• **Exercise details**: Copy all of the data that follows without altering a word.

• **Exercise data**:

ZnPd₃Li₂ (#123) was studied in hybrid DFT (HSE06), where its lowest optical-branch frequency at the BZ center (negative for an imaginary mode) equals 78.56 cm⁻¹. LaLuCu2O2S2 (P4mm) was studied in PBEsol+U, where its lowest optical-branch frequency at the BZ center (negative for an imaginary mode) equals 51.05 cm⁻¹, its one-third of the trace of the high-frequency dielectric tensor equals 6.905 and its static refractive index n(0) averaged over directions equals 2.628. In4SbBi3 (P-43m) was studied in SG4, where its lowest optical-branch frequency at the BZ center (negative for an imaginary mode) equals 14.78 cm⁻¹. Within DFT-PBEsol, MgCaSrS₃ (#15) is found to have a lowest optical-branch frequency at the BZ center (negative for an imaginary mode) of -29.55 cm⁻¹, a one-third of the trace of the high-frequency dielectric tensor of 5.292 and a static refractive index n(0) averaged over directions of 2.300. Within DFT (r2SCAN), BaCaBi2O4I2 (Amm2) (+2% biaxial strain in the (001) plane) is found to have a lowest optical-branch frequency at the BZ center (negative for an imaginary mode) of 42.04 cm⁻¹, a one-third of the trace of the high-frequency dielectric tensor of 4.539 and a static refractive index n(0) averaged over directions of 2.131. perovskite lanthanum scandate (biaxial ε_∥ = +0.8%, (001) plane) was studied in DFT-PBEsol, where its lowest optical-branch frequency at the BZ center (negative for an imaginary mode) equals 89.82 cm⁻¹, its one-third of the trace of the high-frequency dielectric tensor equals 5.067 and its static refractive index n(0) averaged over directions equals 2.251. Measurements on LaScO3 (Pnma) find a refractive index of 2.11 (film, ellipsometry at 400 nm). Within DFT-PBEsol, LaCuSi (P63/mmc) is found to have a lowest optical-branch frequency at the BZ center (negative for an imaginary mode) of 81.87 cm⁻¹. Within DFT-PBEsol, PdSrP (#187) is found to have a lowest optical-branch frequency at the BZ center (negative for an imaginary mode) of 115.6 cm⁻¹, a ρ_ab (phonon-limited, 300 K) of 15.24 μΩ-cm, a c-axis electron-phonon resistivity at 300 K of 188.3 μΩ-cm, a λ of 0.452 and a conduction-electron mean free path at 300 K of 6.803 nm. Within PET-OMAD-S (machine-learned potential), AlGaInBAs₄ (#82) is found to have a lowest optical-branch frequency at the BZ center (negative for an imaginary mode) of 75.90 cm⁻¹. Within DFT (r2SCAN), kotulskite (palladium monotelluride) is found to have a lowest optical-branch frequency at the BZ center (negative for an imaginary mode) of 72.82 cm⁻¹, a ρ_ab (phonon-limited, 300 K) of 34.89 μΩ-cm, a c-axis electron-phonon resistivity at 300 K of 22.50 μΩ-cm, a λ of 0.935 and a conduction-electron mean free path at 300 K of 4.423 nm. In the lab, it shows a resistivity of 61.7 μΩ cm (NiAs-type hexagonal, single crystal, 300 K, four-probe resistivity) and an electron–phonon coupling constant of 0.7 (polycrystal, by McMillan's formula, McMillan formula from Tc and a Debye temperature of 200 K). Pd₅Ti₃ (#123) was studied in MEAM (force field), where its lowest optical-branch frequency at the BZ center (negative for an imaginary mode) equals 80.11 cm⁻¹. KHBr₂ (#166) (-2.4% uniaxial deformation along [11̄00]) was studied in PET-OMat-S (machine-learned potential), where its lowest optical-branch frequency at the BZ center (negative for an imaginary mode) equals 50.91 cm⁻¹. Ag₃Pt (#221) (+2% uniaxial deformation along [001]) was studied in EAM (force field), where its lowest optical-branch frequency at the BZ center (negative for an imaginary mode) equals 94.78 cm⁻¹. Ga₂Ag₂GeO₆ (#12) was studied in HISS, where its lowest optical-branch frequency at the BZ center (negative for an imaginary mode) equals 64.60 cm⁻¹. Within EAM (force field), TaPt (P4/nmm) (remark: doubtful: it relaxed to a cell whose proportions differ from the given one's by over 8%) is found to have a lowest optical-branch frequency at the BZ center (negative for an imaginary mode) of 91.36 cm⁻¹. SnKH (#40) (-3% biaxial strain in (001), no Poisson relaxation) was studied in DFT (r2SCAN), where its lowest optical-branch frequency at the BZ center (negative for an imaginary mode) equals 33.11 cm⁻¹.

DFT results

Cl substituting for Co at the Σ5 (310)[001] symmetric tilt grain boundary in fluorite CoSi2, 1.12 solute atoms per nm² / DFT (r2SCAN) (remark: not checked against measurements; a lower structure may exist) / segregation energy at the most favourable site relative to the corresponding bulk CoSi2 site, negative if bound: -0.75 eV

• **Result for this exercise**:
ZnPd₃Li₂ (#123) was studied in hybrid DFT (HSE06), where its lowest optical-branch frequency at the BZ center (negative for an imaginary mode) equals 78.56 cm⁻¹. LaLuCu2O2S2 (P4mm) was studied in PBEsol+U, where its lowest optical-branch frequency at the BZ center (negative for an imaginary mode) equals 51.05 cm⁻¹, its one-third of the trace of the high-frequency dielectric tensor equals 6.905 and its static refractive index n(0) averaged over directions equals 2.628. In4SbBi3 (P-43m) was studied in SG4, where its lowest optical-branch frequency at the BZ center (negative for an imaginary mode) equals 14.78 cm⁻¹. Within DFT-PBEsol, MgCaSrS₃ (#15) is found to have a lowest optical-branch frequency at the BZ center (negative for an imaginary mode) of -29.55 cm⁻¹, a one-third of the trace of the high-frequency dielectric tensor of 5.292 and a static refractive index n(0) averaged over directions of 2.300. Within DFT (r2SCAN), BaCaBi2O4I2 (Amm2) (+2% biaxial strain in the (001) plane) is found to have a lowest optical-branch frequency at the BZ center (negative for an imaginary mode) of 42.04 cm⁻¹, a one-third of the trace of the high-frequency dielectric tensor of 4.539 and a static refractive index n(0) averaged over directions of 2.131. perovskite lanthanum scandate (biaxial ε_∥ = +0.8%, (001) plane) was studied in DFT-PBEsol, where its lowest optical-branch frequency at the BZ center (negative for an imaginary mode) equals 89.82 cm⁻¹, its one-third of the trace of the high-frequency dielectric tensor equals 5.067 and its static refractive index n(0) averaged over directions equals 2.251. Measurements on LaScO3 (Pnma) find a refractive index of 2.11 (film, ellipsometry at 400 nm). Within DFT-PBEsol, LaCuSi (P63/mmc) is found to have a lowest optical-branch frequency at the BZ center (negative for an imaginary mode) of 81.87 cm⁻¹. Within DFT-PBEsol, PdSrP (#187) is found to have a lowest optical-branch frequency at the BZ center (negative for an imaginary mode) of 115.6 cm⁻¹, a ρ_ab (phonon-limited, 300 K) of 15.24 μΩ-cm, a c-axis electron-phonon resistivity at 300 K of 188.3 μΩ-cm, a λ of 0.452 and a conduction-electron mean free path at 300 K of 6.803 nm. Within PET-OMAD-S (machine-learned potential), AlGaInBAs₄ (#82) is found to have a lowest optical-branch frequency at the BZ center (negative for an imaginary mode) of 75.90 cm⁻¹. Within DFT (r2SCAN), kotulskite (palladium monotelluride) is found to have a lowest optical-branch frequency at the BZ center (negative for an imaginary mode) of 72.82 cm⁻¹, a ρ_ab (phonon-limited, 300 K) of 34.89 μΩ-cm, a c-axis electron-phonon resistivity at 300 K of 22.50 μΩ-cm, a λ of 0.935 and a conduction-electron mean free path at 300 K of 4.423 nm. In the lab, it shows a resistivity of 61.7 μΩ cm (NiAs-type hexagonal, single crystal, 300 K, four-probe resistivity) and an electron–phonon coupling constant of 0.7 (polycrystal, by McMillan's formula, McMillan formula from Tc and a Debye temperature of 200 K). Pd₅Ti₃ (#123) was studied in MEAM (force field), where its lowest optical-branch frequency at the BZ center (negative for an imaginary mode) equals 80.11 cm⁻¹. KHBr₂ (#166) (-2.4% uniaxial deformation along [11̄00]) was studied in PET-OMat-S (machine-learned potential), where its lowest optical-branch frequency at the BZ center (negative for an imaginary mode) equals 50.91 cm⁻¹. Ag₃Pt (#221) (+2% uniaxial deformation along [001]) was studied in EAM (force field), where its lowest optical-branch frequency at the BZ center (negative for an imaginary mode) equals 94.78 cm⁻¹. Ga₂Ag₂GeO₆ (#12) was studied in HISS, where its lowest optical-branch frequency at the BZ center (negative for an imaginary mode) equals 64.60 cm⁻¹. Within EAM (force field), TaPt (P4/nmm) (remark: doubtful: it relaxed to a cell whose proportions differ from the given one's by over 8%) is found to have a lowest optical-branch frequency at the BZ center (negative for an imaginary mode) of 91.36 cm⁻¹. SnKH (#40) (-3% biaxial strain in (001), no Poisson relaxation) was studied in DFT (r2SCAN), where its lowest optical-branch frequency at the BZ center (negative for an imaginary mode) equals 33.11 cm⁻¹.

DFT results

Cl substituting for Co at the Σ5 (310)[001] symmetric tilt grain boundary in fluorite CoSi2, 1.12 solute atoms per nm² / DFT (r2SCAN) (remark: not checked against measurements; a lower structure may exist) / segregation energy at the most favourable site relative to the corresponding bulk CoSi2 site, negative if bound: -0.75 eV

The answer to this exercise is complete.